The Information Technology Infrastructure Library version 3, to give ITIL V3 its full name, is a best/good practice framework for managing IT services that is being adopted by the University. So it was decided that all members of IT and BI should become at least familiar with it to foundation certificate level. Which meant a series of three days courses culminating in one hour closed-book exam.

That was, incidentally, my first exam since I finished my undergraduate finals in June 1993.  And actually took place less than 100m from the location of my finals in St Salvator’s Quad.

ITIL V3 breaks down IT service management into five main areas, which it calls a lifecycle:

  1. Service Strategy
  2. Service Design
  3. Service Transition
  4. Service Operation
  5. Continual Service Improvement

I wrote those from memory, I hope you’re impressed!

Each lifecycle stage comprises various processes and practices, and the foundation certificate focuses on learning and understanding the structure, models and terminology used throughout the ITIL V3 framework and lifecycle.

And I tell you: it’s really tough.

There is so much information to take onboard in three days.  A lot of it is common sense, of course, but it’s common sense that’s been wrapped up into a complex model and distilled down into a very efficient vocabulary.

For example, here’s the ITIL definition of service:

A service is a means of delivering value to customers by facilitating outcomes customers want to achieve without the ownership of specific cost and risks.

Great resource

By the end of day two my head was swimming with facts and figures and models and vocabulary.  I felt lost.  I hadn’t really got my head around the basic framework of the framework that I was struggling to know where to hang these new models and processes and practices.

For example, I knew that I had to remember this sequence:

  • Planning
  • Identification
  • Control
  • Accounting
  • Verification

but I couldn’t for the life of me remember why, or into which of the lifecycle phases it fitted!

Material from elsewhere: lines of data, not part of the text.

Cd5Zn5S8Te2 (space group P1), Sb substituting for Cd (site 5 of 5), 1 in 10
functional: r²SCAN
net spin moment of the cell: 1 μB
largest spin moment on one atom: 0.305 μB

ordered inverse spinel TiMg₂O₄, bismuth dopant on a titanium site (BiTi), 1 in 4
functional: PBEsol
remark: doubtful
net spin moment of the cell: 0.227 μB
largest spin moment on one atom: 0.042 μB

SnSi₁₀C (space group Pm), neutral silicon monovacancy (VSi) (site 7 of 10), 48-atom cell
functional: HSE06
remark: doubtful: the moment doesn't fit the electron count, so bands are partly filled on this k-mesh
net spin moment of the cell: 0.500 μB
largest spin moment on one atom: 0.099 μB

RhSn2 (space group I4/mcm), Cr substituting for Rh, 1 in 8
functional: r²SCAN
remark: doubtful
net spin moment of the cell: 2.856 μB

NiLaO₃ (space group R-3c), strontium dopant on a lanthanum site (SrLa), 1 in 8
functional: HSE06
net spin moment of the cell: 7 μB
largest spin moment on one atom: 1.153 μB

YCuO3 (space group Pnma), neutral O interstitial, 40-atom cell
functional: PBEsol+U
net spin moment of the cell: 0.000 μB
largest spin moment on one atom: 0.174 μB

BaInVF6 (space group P3m1), neutral Ba interstitial, 27-atom cell
functional: r²SCAN
net spin moment of the cell: 8 μB
largest spin moment on one atom: 2.170 μB

NaCoF3 (space group Cmcm), O substituting for F (site 1 of 2), 1 in 18
functional: AK13
net spin moment of the cell: 19 μB
largest spin moment on one atom: 2.921 μB

AlIn₇As₈ (space group R3m), neutral arsenic monovacancy (VAs) (site 7 of 8), 48-atom cell
functional: HSEsol
remark: doubtful
net spin moment of the cell: 1 μB

GaCr₂Ti₂S₈ (space group Imm2), selenium dopant on a sulfur site (SeS) (next to 2 Cr, 1 Ga and 1 Ti), 1 in 16
functional: M06-SX
net spin moment of the cell: 14 μB
largest spin moment on one atom: 3.163 μB

CuO (space group P4₂/mmc), cobalt dopant on a copper site (CoCu), 1 in 16
functional: HISS
net spin moment of the cell: 2 μB
largest spin moment on one atom: 2.553 μB

La₂OS₂ (space group Ibam), nitrogen dopant on an oxygen site (NO), 1 in 6
functional: PBEsol
net spin moment of the cell: 0.998 μB
largest spin moment on one atom: 0.395 μB

cubic CdSe (space group F-43m), ruthenium dopant on a cadmium site (RuCd), 1 in 16
functional: PBEsol
remark: doubtful: the moment doesn't fit the electron count, so bands are partly filled on this k-mesh
net spin moment of the cell: 1.75 μB
largest spin moment on one atom: 0.990 μB

ilmenite NbLiO₃, indium dopant on a niobium site (InNb), 1 in 8
functional: PBEsol
net spin moment of the cell: 2 μB
largest spin moment on one atom: 0.349 μB

NiMg₂O₃ (space group P-3m1), neutral oxygen monovacancy (VO) (next to 3 Mg and 3 Ni), 54-atom cell
functional: r²SCAN
remark: doubtful
net spin moment of the cell: 16.07 μB

RbKAuSb (space group Ama2), neutral H interstitial, 32-atom cell
functional: PBEsol
remark: doubtful
net spin moment of the cell: 0.490 μB
largest spin moment on one atom: 0.046 μB

CoLaN₃ (space group P-1), neutral cobalt monovacancy (VCo), 30-atom cell
functional: mBEEF
remark: doubtful: the moment doesn't fit the electron count, so bands are partly filled on this k-mesh
net spin moment of the cell: 4.869 μB
largest spin moment on one atom: 1.277 μB

Tl₂BaS₂ (space group R-3m), zinc dopant on a thallium site (ZnTl), 1 in 14
functional: LDA
net spin moment of the cell: 0.990 μB
largest spin moment on one atom: 0.209 μB

Ta3Nb2Fe (space group Cmmm), neutral Ta-on-Nb antisite, 24-atom cell
functional: r2SCAN+rVV10
remark: doubtful
net spin moment of the cell: 2.269 μB

LaRbS₂ (space group R-3m), neutral sulfur monovacancy (VS), 28-atom cell
functional: PBEsol
remark: doubtful: the moment doesn't fit the electron count, so bands are partly filled on this k-mesh
net spin moment of the cell: 0.769 μB
largest spin moment on one atom: 0.026 μB

MgAl2O4 (space group Cmcm), P substituting for Mg, 10% P
functional: r²SCAN
net spin moment of the cell: 1 μB
largest spin moment on one atom: 0.272 μB

Zr₃HfS₆Se₂ (space group P1), neutral sulfur monovacancy (VS) (site 3 of 6), 24-atom cell
functional: r2SCAN+D3(BJ)-ATM
remark: doubtful: the moment doesn't fit the electron count, so bands are partly filled on this k-mesh
net spin moment of the cell: 1.732 μB
largest spin moment on one atom: 0.275 μB

zinc-blende MgTe, bromine dopant on a tellurium site (BrTe), 1 in 27
functional: optPBE-vdW
remark: doubtful: the moment doesn't fit the electron count, so bands are partly filled on this k-mesh
net spin moment of the cell: 0.747 μB
largest spin moment on one atom: 0.014 μB

PtIr₆Fe (space group P4/mmm), neutral iron monovacancy (VFe), 32-atom cell
functional: rMS-RPBEl
remark: doubtful
net spin moment of the cell: 7.839 μB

Calculated properties

Crystal  Symmetry  Case  Theory  Remark  Result
wurtzite Al0.67Sc0.33N with Zn on 18.8% of the cation sites and compensating vacancies on 6.25% of the N sites  -  stress-free, one quasi-random Al23Sc16Zn9N45 cell, lowest unconstrained path found for polarization reversal in 48 formula units  r2SCAN+rVV10  -  cell volume per cation at the saddle point 23.05 Å^3; axial ratio c/a of the saddle-point configuration 1.330; calculated energy band gap (at the transition state) 1.06 eV
CH3 on CH3-precovered Rh(111) (precoverage 6.0 nm⁻²)  -  in-plane cell area 1.01 nm²  RPBE//rev-vdW-DF2  the same calculation in rev-vdW-DF2 missed its lab check on clean surfaces  binding energy to the surface (negative if bound) -1.14 eV; adsorption energy difference from the bare surface (positive if weaker) 0.28 eV
Mn + Ge system (two neutral atoms in free space)  -  lowest state found, impact parameter b = 0, vs. Ecm  scalar-relativistic ωB97M-V  not checked against measurements  minimum approach distance at an energy of 1000 eV 0.538 Å; minimum approach distance at an energy of 3000 eV 0.3811 Å
wurtzite OZn  P6_3mc  point defect Er(Zn), +1 charge state, excluding phonon scattering by free carriers, isotropic average  r2SCAN + T-matrix and Boltzmann transport  this method missed its lab check on dopants that give free carriers; the defect's scattering is probably a little low  phonon thermal conductivity at 300 K and a defect density of 1 × 10¹⁷ cm⁻³ 48.0 W/m·K; κL at 300 K with 1 × 10¹⁸ defects/cm³ 47.1 W/m·K; phonon contribution to the thermal conductivity at 300 K with 1 × 10¹⁹ defects per cm³ 41.7 W/m·K; κph (T = 300 K, N_def = 1 × 10²⁰ cm⁻³) 26.5 W/m·K; phonon heat conductivity for 1 × 10²¹ defects per cubic centimeter at 300 K 10.1 W/m·K
clean W(110)  -  reaction Hf(NMe2)4 → C8H23HfN4* + H* (by C-H scission; Hf(NMe2)4 = tetrakis(dimethylamido)hafnium) at a full inhibitor layer of hexafluoroacetylacetone (enol) (bound by Hhfac → C5HO2F6* + ½ H2; 2.0 per nm²), less one molecule per cell,, A = 1.48 nm² per cell  r2SCAN+rVV10  -  Bader charge on the reacting W atom in the transition state 0.11 e; Bader charge on the reacting C atom in the transition state 0.04 e; Bader charge on the reacting H atom in the transition state -0.06 e
clean Mo(110)  -  reaction MoCp2H2 → MoH(C5H5)2* + H* (MoCp2H2 = bis(cyclopentadienyl)dihydridomolybdenum), A = 1.12 nm² per cell  r2SCAN+rVV10  not checked against measurements; the product isn't quite the equation's  reaction energy from the separated reactants to the adsorbed products -4.38 eV
AlCl adsorbed on Al/Co-terminated CoAl(110)  -  in-plane cell area 0.91 nm²  r2SCAN+rVV10//rev-vdW-DF2  not checked against measurements; lies above a mixture of thinner and denser layers in rev-vdW-DF2; the slab's lower magnetic state isn't used  average adsorption energy per adsorbate at a coverage of 2.2 nm⁻² (negative if bound) -3.55 eV; average adsorption energy per adsorbate at a coverage of 3.3 nm⁻² (negative if bound) -3.55 eV; average adsorption energy per adsorbate at a coverage of 4.4 nm⁻² (negative if bound) -3.63 eV; average adsorption energy per adsorbate at a coverage of 5.5 nm⁻² (negative if bound) -3.64 eV
TiF(ads) → Ti(ads) + F(ads) on mixed Si/Ti-terminated Ti5Si3(0001)  -  -  RPBE//rev-vdW-DF2  this method puts whole depositions too far uphill; its magnetic state may differ from rev-vdW-DF2's; the program warned about an electronic state  ΔE_rxn (species adsorbed separately) -0.15 eV
amorphous In-Ga-Zn oxide (In:Ga:Zn = 4:1:1)  -  O atom (bonded to 2 In, 1 Ga and 1 Zn; 2.77 Å from the defect) at an O vacancy holding one H (charge -1; as H on metal; the missing O was bonded to 1 In and 2 Ga; nearest metals Zn at 1.7 Å, In at 1.8 Å, In at 2.3 Å, In at 2.4 Å and Ga at 3.5 Å)  r2SCAN  such values missed their lab check; a learned potential made the glass; metals trap two of the electrons, and in HSE06 such forms are almost never as stable as charge +1  nuclear quadrupole coupling constant C_Q of ¹⁷O 3.20 MHz; EFG asymmetry parameter η 0.63
quartz (O2Si)  P3_221  (F(i)–Zr(Si)) defect complex, in the q = -1 charge state  r2SCAN  -  average Bader charge of 2 O atoms 2.1 Å from the defect center -1.47 e; Bader charge of one O atom 2.4 Å from the defect center -1.47 e; Bader charge of one Si atom 2.8 Å from the defect center 3.21 e; Bader charge of one O atom 3.0 Å from the defect center (lower value of the 2 types at that distance) -1.62 e; partial charge q from Bader analysis of one O atom 3.0 Å away from the defect center, the higher in signed value of 2 types there -1.49 e; Bader charge of one Si atom 3.0 Å from the defect center 3.22 e
CO2 on unpassivated, bare Cu(111)  -  molecular adsorption, coverage 1.14 nm⁻²  vdW-DF2  the same calculation in r2SCAN+rVV10 missed its lab check  ΔE_ads (negative means binding) -0.15 eV
BaTiO3 with the perovskite structure  -  pseudomorphic (001) layer on SrRuO3, P4mm symmetry  DD-PBE0 on r2SCAN+rVV10 geometries  not checked against measurements  calculated energy band gap 3.37 eV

And that’s when I came across this resource on Scribd.com:

This book by John Long from IBM gave me just the right level of detail to get my head around it all.  It gave me the simple overview that I needed, as well as highly useful and usable diagrams, some of which were so simple that they really helped me in the examination.

Exam and results

In the mock exam on Wednesday morning I scored 33/40 (82.5%) having disappointingly changed three answers at the last minute and dropping from a commendable score of 90%. So I’m hoping/confident that I did okay in the final exam.

We get our results in a few weeks; we’ll let you know.  The pass mark is 26/40 (65%).  Our colleague Duncan has already set the bar high for the Web team with a percentage score in the 80s.

But to be honest, I’ll be delighted with a simple pass.